DMS oh duh on me:) ok thanks guys I will try the late addition on my next brew and let ya know!
 
The late extract addition works quite well for me. I use 1.5lbs of plain DME in the 2.5-3 gallon boil. I do hop additions with that. While it does give higher utilization,it'll even out when mixed with top off water to the recipe's total volume,ime.
 
Boiling LME will caramelize & darken easier then DME in the boil. That's why I use 1-2lb od plain DME in the boil,adding remaining DME & all the LME at flame out. Lighter color,cleaner flavor. And no twang.
 
Boiling LME will caramelize & darken easier then DME in the boil. That's why I use 1-2lb od plain DME in the boil,adding remaining DME & all the LME at flame out. Lighter color,cleaner flavor. And no twang.
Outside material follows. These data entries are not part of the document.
Relaxed structures: Bi2Sb4Se3Te6

In Bi2Sb4Se3Te6, one Se atom in 6 (next to 1 Bi and 5 Sb) was replaced by S or As. All runs used one cell of 30 atoms, in which the atoms and the lattice relaxed.

Bi2Sb4Se3Te6 (P1), relaxed in r2SCAN+D3(BJ) (our DFT code):
30
Lattice="-0.0063 -8.4541 -0.0034 10.2929 -2.1062 0.0137 1.2764 2.1189 10.9326" pbc="T T T"
Bi 7.009 -6.338 0.408
Bi 7.012 -2.111 0.41
Te 1.704 -6.335 1.038
Te 1.707 -2.107 1.04
Se 5.305 -8.449 1.824
Se 5.309 -4.222 1.826
Te 9.015 -6.338 2.704
Te 9.018 -2.111 2.705
Sb 3.703 -6.334 3.248
Sb 3.706 -2.107 3.249
Sb 7.435 -8.451 4.066
Sb 7.438 -4.224 4.068
Te 2.153 -4.219 4.663
Te 2.157 0.008 4.665
Se 5.76 -6.334 5.46
Se 5.764 -2.107 5.462
Te 9.446 -8.449 6.202
Te 9.449 -4.222 6.203
Sb 4.134 -4.218 6.878
Sb 4.137 0.009 6.88
Bi 7.842 -6.335 7.683
Bi 7.845 -2.108 7.685
Te 2.572 -6.332 8.29
Te 2.575 -2.104 8.292
Se 6.163 -4.219 9.132
Se 6.166 0.008 9.134
Te 9.924 -6.333 9.906
Te 9.927 -2.106 9.908
Sb 4.534 -6.33 10.557
Sb 4.537 -2.103 10.559

Bi2Sb4Se3Te6 (P1), relaxed in rVV10 (our DFT code):
30
Lattice="-0.0032 -8.6581 -0.0038 10.1889 -2.1608 0.0585 1.31 2.1699 11.1859" pbc="T T T"
Bi 6.992 -6.492 0.439
Bi 6.993 -2.163 0.441
Te 1.592 -6.49 1.081
Te 1.594 -2.161 1.083
Se 5.272 -8.655 1.891
Se 5.273 -4.326 1.893
Te 9.035 -6.492 2.78
Te 9.036 -2.162 2.781
Sb 3.63 -6.49 3.348
Sb 3.631 -2.161 3.35
Sb 7.436 -8.655 4.175
Sb 7.437 -4.326 4.177
Te 2.059 -4.324 4.793
Te 2.06 0.005 4.795
Se 5.729 -6.489 5.606
Se 5.731 -2.16 5.608
Te 9.477 -8.654 6.381
Te 9.479 -4.325 6.383
Sb 4.071 -4.323 7.063
Sb 4.073 0.006 7.065
Bi 7.851 -6.488 7.884
Bi 7.852 -2.159 7.886
Te 2.483 -6.487 8.502
Te 2.485 -2.158 8.503
Se 6.142 -4.323 9.365
Se 6.144 0.006 9.367
Te 9.961 -6.487 10.161
Te 9.963 -2.158 10.163
Sb 4.477 -6.486 10.821
Sb 4.478 -2.157 10.823

Bi2Sb4Se3Te6 (P1), relaxed in LDA (CP2K):
30
Lattice="-0.0051 -8.4247 -0.0058 9.8719 -2.1 0.0569 1.2705 2.1145 10.8893" pbc="T T T"
Bi 6.77 -6.316 0.429
Bi 6.773 -2.103 0.432
Te 1.524 -6.313 1.047
Te 1.526 -2.101 1.05
Se 5.105 -8.419 1.851
Se 5.108 -4.207 1.854
Te 8.763 -6.315 2.709
Te 8.766 -2.103 2.712
Sb 3.523 -6.313 3.253
Sb 3.526 -2.101 3.256
Sb 7.169 -8.42 4.061
Sb 7.171 -4.208 4.064
Te 1.976 -4.205 4.667
Te 1.979 0.008 4.67
Se 5.547 -6.311 5.449
Se 5.549 -2.098 5.452
Te 9.196 -8.418 6.209
Te 9.199 -4.205 6.212
Sb 3.968 -4.204 6.873
Sb 3.97 0.008 6.876
Bi 7.604 -6.31 7.675
Bi 7.607 -2.098 7.678
Te 2.396 -6.308 8.273
Te 2.398 -2.096 8.276
Se 5.939 -4.202 9.116
Se 5.941 0.01 9.119
Te 9.673 -6.308 9.891
Te 9.676 -2.096 9.894
Sb 4.357 -6.307 10.528
Sb 4.36 -2.094 10.531

S substituting for Se (next to 1 Bi and 5 Sb) in Bi2Sb4Se3Te6 (P1), 1 in 6, relaxed in r2SCAN+D3(BJ) (our DFT code):
30
Lattice="-0.0061 -8.4412 -0.0029 10.2659 -2.1033 0.0149 1.274 2.115 10.9169" pbc="T T T"
Bi 7.002 -6.331 0.401
Bi 6.999 -2.105 0.404
Te 1.688 -2.105 1.041
Te 1.72 -6.325 1.075
Se 5.296 -8.439 1.819
Se 5.298 -4.214 1.824
Te 8.987 -6.331 2.71
Te 8.949 -2.106 2.742
Sb 3.689 -2.105 3.244
Sb 3.731 -6.323 3.272
Sb 7.376 -8.415 4.079
Sb 7.379 -4.241 4.079
Te 2.154 -4.221 4.664
Te 2.155 0.016 4.664
S 5.749 -6.326 5.467
Se 5.751 -2.104 5.456
Te 9.416 -8.428 6.189
Te 9.42 -4.226 6.189
Sb 4.159 -4.238 6.852
Sb 4.16 0.034 6.852
Bi 7.774 -6.326 7.635
Bi 7.84 -2.106 7.675
Te 2.608 -2.104 8.241
Te 2.569 -6.32 8.274
Se 6.145 -4.211 9.126
Se 6.148 0.004 9.123
Te 9.882 -6.324 9.854
Te 9.924 -2.103 9.894
Sb 4.518 -6.321 10.548
Sb 4.525 -2.101 10.542

S substituting for Se (next to 1 Bi and 5 Sb) in Bi2Sb4Se3Te6 (P1), 1 in 6, relaxed in rVV10 (our DFT code):
30
Lattice="-0.0044 -8.6405 -0.0045 10.1667 -2.155 0.0566 1.3056 2.1666 11.1675" pbc="T T T"
Bi 6.984 -6.48 0.43
Bi 6.985 -2.155 0.433
Te 1.608 -6.477 1.116
Te 1.576 -2.156 1.083
Se 5.26 -8.637 1.883
Se 5.26 -4.315 1.888
Te 9.008 -6.48 2.784
Te 8.971 -2.155 2.817
Sb 3.616 -2.157 3.342
Sb 3.663 -6.474 3.37
Sb 7.38 -8.613 4.187
Sb 7.382 -4.34 4.187
Te 2.06 -4.322 4.79
Te 2.061 0.014 4.792
S 5.717 -6.474 5.608
Se 5.718 -2.154 5.599
Te 9.446 -8.626 6.364
Te 9.45 -4.323 6.365
Sb 4.096 -4.34 7.029
Sb 4.097 0.033 7.031
Bi 7.78 -6.474 7.83
Bi 7.845 -2.154 7.873
Te 2.518 -2.154 8.447
Te 2.48 -6.47 8.479
Se 6.126 -4.311 9.355
Se 6.129 0.006 9.354
Te 9.918 -6.472 10.102
Te 9.958 -2.152 10.144
Sb 4.462 -6.47 10.809
Sb 4.466 -2.151 10.804

S substituting for Se (next to 1 Bi and 5 Sb) in Bi2Sb4Se3Te6 (P1), 1 in 6, relaxed in LDA (CP2K):
30
Lattice="-0.0051 -8.4083 -0.0054 9.8558 -2.096 0.0573 1.2688 2.1098 10.8689" pbc="T T T"
Bi 6.764 -6.304 0.424
Bi 6.766 -2.098 0.428
Te 1.541 -6.301 1.079
Te 1.512 -2.098 1.051
Se 5.098 -8.404 1.845
Se 5.099 -4.198 1.851
Te 8.743 -6.305 2.713
Te 8.708 -2.097 2.745
Sb 3.514 -2.097 3.249
Sb 3.558 -6.299 3.278
Sb 7.121 -8.378 4.074
Sb 7.124 -4.225 4.076
Te 1.98 -4.204 4.665
Te 1.982 0.015 4.667
S 5.537 -6.3 5.442
Se 5.541 -2.095 5.443
Te 9.174 -8.394 6.193
Te 9.177 -4.205 6.195
Sb 3.995 -4.222 6.839
Sb 3.997 0.035 6.842
Bi 7.55 -6.299 7.629
Bi 7.602 -2.094 7.665
Te 2.398 -6.294 8.25
Te 2.435 -2.094 8.221
Se 5.93 -4.194 9.106
Se 5.934 0.009 9.104
Te 9.638 -6.296 9.838
Te 9.676 -2.093 9.875
Sb 4.348 -6.294 10.513
Sb 4.352 -2.092 10.511

As substituting for Se (next to 1 Bi and 5 Sb) in Bi2Sb4Se3Te6 (P1), 1 in 6, relaxed in r2SCAN+D3(BJ) (our DFT code):
30
Lattice="-0.0295 -8.4053 -0.0033 10.2363 -2.0673 0.0721 1.3417 2.1102 10.8959" pbc="T T T"
Bi 6.978 -6.293 0.426
Bi 7.046 -2.088 0.446
Te 1.625 -6.284 1.068
Te 1.638 -2.065 1.102
Se 5.283 -8.381 1.852
Se 5.306 -4.192 1.862
Te 8.978 -6.289 2.714
Te 9.016 -2.092 2.71
Sb 3.778 -6.28 3.345
Sb 3.67 -2.08 3.284
Sb 7.36 -8.341 4.096
Sb 7.365 -4.225 4.097
Te 2.152 -4.186 4.705
Te 2.172 0.034 4.71
As 5.738 -6.281 5.45
Se 5.765 -2.082 5.466
Te 9.425 -8.383 6.18
Te 9.442 -4.193 6.186
Sb 4.183 -4.227 6.861
Sb 4.217 0.068 6.872
Bi 7.806 -6.288 7.667
Bi 7.865 -2.077 7.68
Te 2.582 -6.284 8.285
Te 2.574 -2.06 8.308
Se 6.156 -4.179 9.127
Se 6.184 0.024 9.122
Te 9.964 -6.283 9.878
Te 9.983 -2.092 9.867
Sb 4.463 -2.087 10.542
Sb 4.511 -6.253 10.563

As substituting for Se (next to 1 Bi and 5 Sb) in Bi2Sb4Se3Te6 (P1), 1 in 6, relaxed in rVV10 (our DFT code):
30
Lattice="-0.0218 -8.6006 0.0001 10.2057 -2.1247 0.1018 1.3644 2.1533 11.1502" pbc="T T T"
Bi 6.995 -6.44 0.455
Bi 7.06 -2.141 0.474
Te 1.552 -6.439 1.106
Te 1.559 -2.116 1.135
Se 5.282 -8.584 1.905
Se 5.3 -4.288 1.912
Te 9.045 -6.439 2.786
Te 9.083 -2.144 2.778
Sb 3.735 -6.436 3.441
Sb 3.628 -2.136 3.371
Sb 7.414 -8.543 4.207
Sb 7.407 -4.333 4.211
Te 2.082 -4.291 4.818
Te 2.098 0.024 4.823
As 5.741 -6.433 5.59
Se 5.766 -2.137 5.607
Te 9.501 -8.584 6.362
Te 9.51 -4.295 6.365
Sb 4.142 -4.337 7.035
Sb 4.169 0.055 7.05
Bi 7.853 -6.44 7.874
Bi 7.898 -2.132 7.878
Te 2.519 -6.438 8.492
Te 2.504 -2.119 8.513
Se 6.172 -4.283 9.356
Se 6.195 0.014 9.352
Te 10.036 -6.433 10.133
Te 10.048 -2.151 10.118
Sb 4.491 -6.412 10.827
Sb 4.439 -2.146 10.806

As substituting for Se (next to 1 Bi and 5 Sb) in Bi2Sb4Se3Te6 (P1), 1 in 6, relaxed in LDA (CP2K):
30
Lattice="-0.0273 -8.3585 0.0042 9.909 -2.0575 0.1002 1.3267 2.0883 10.8339" pbc="T T T"
Bi 6.794 -6.26 0.442
Bi 6.857 -2.074 0.456
Te 1.492 -6.248 1.092
Te 1.499 -2.049 1.103
Se 5.123 -8.341 1.873
Se 5.136 -4.161 1.865
Te 8.786 -6.259 2.716
Te 8.824 -2.093 2.71
Sb 3.61 -6.25 3.323
Sb 3.538 -2.073 3.271
Sb 7.156 -8.303 4.092
Sb 7.152 -4.209 4.088
Te 2.002 -4.165 4.688
Te 2.022 0.029 4.693
As 5.573 -6.254 5.441
Se 5.593 -2.075 5.448
Te 9.232 -8.342 6.185
Te 9.239 -4.176 6.181
Sb 4.039 -4.211 6.839
Sb 4.068 0.057 6.847
Bi 7.603 -6.258 7.636
Bi 7.671 -2.073 7.657
Te 2.432 -6.253 8.262
Te 2.426 -2.056 8.271
Se 5.98 -4.159 9.095
Se 6 0.013 9.103
Te 9.767 -6.256 9.845
Te 9.784 -2.097 9.835
Sb 4.383 -6.237 10.519
Sb 4.345 -2.081 10.498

This works equally as well for full and partial boils?
 
I do partial boils of 2.5-3 gallons myself. But the principal should hold true for a full boil as well. Less sugary wort gives higher hop utilization.
 
This works equally as well for full and partial boils?

I wouldn't do a late addition for full boils. The reason it seems to "work" so well for partial boils is that you're simulating the "real" wort like you'd have in an all-grain batch.

What I mean is when you do a partial boil and add all the extract, you've got a very thick syrupy mixture as then you dilute with water when it's over. That's why adding the bulk of the extract at the end is so great- it keeps the composition of the wort more as it would be if you were boiling the whole volume. When you do a full boil, I can't see much advantage to adding the extract late as then the wort would be very thin. It may not hurt, but I don't see any advantage and so haven't tried it.
 
Huh. Interesting. I never thought of it that way vs full boil volume. That explains it with the PB. But in a full boil,with all the DME/LME added right at the beginning,wouldn't that be going right back to the caramelized,twang thang??
 
Huh. Interesting. I never thought of it that way vs full boil volume. That explains it with the PB. But in a full boil,with all the DME/LME added right at the beginning,wouldn't that be going right back to the caramelized,twang thang??

If you're doing a full boil with extract, you are essentially doing the same thing as if you had done all-grain with a full mash. But instead of pulling the sugars, color, and flavor compounds out of the mash, you're adding them using the pre-made extract. So you shouldn't have to worry about carmelization (which only really happens in highly concentrated solutions and at high temps - and I would argue that it is not technically carmelization, but a result of something similar called Maillard reactions...and even then I am not convinced there is much impact...but that is another topic) . At least, any "carmelization" you get would be the same that an all-grain brewer.

Regardless, extract twang is really not a problem if you're using fresh extract, even in partial boils.
 
Ok,cool. I've basically eliminated the prospect of caramelization/maillard reactions,twang,whatever from my process at this point. Just trying to clarify for the other readers. I knew/remember threads where we disscussed those reactions from last year. Thanks for adding your input as well. You & yooper helped clear that up for the folks.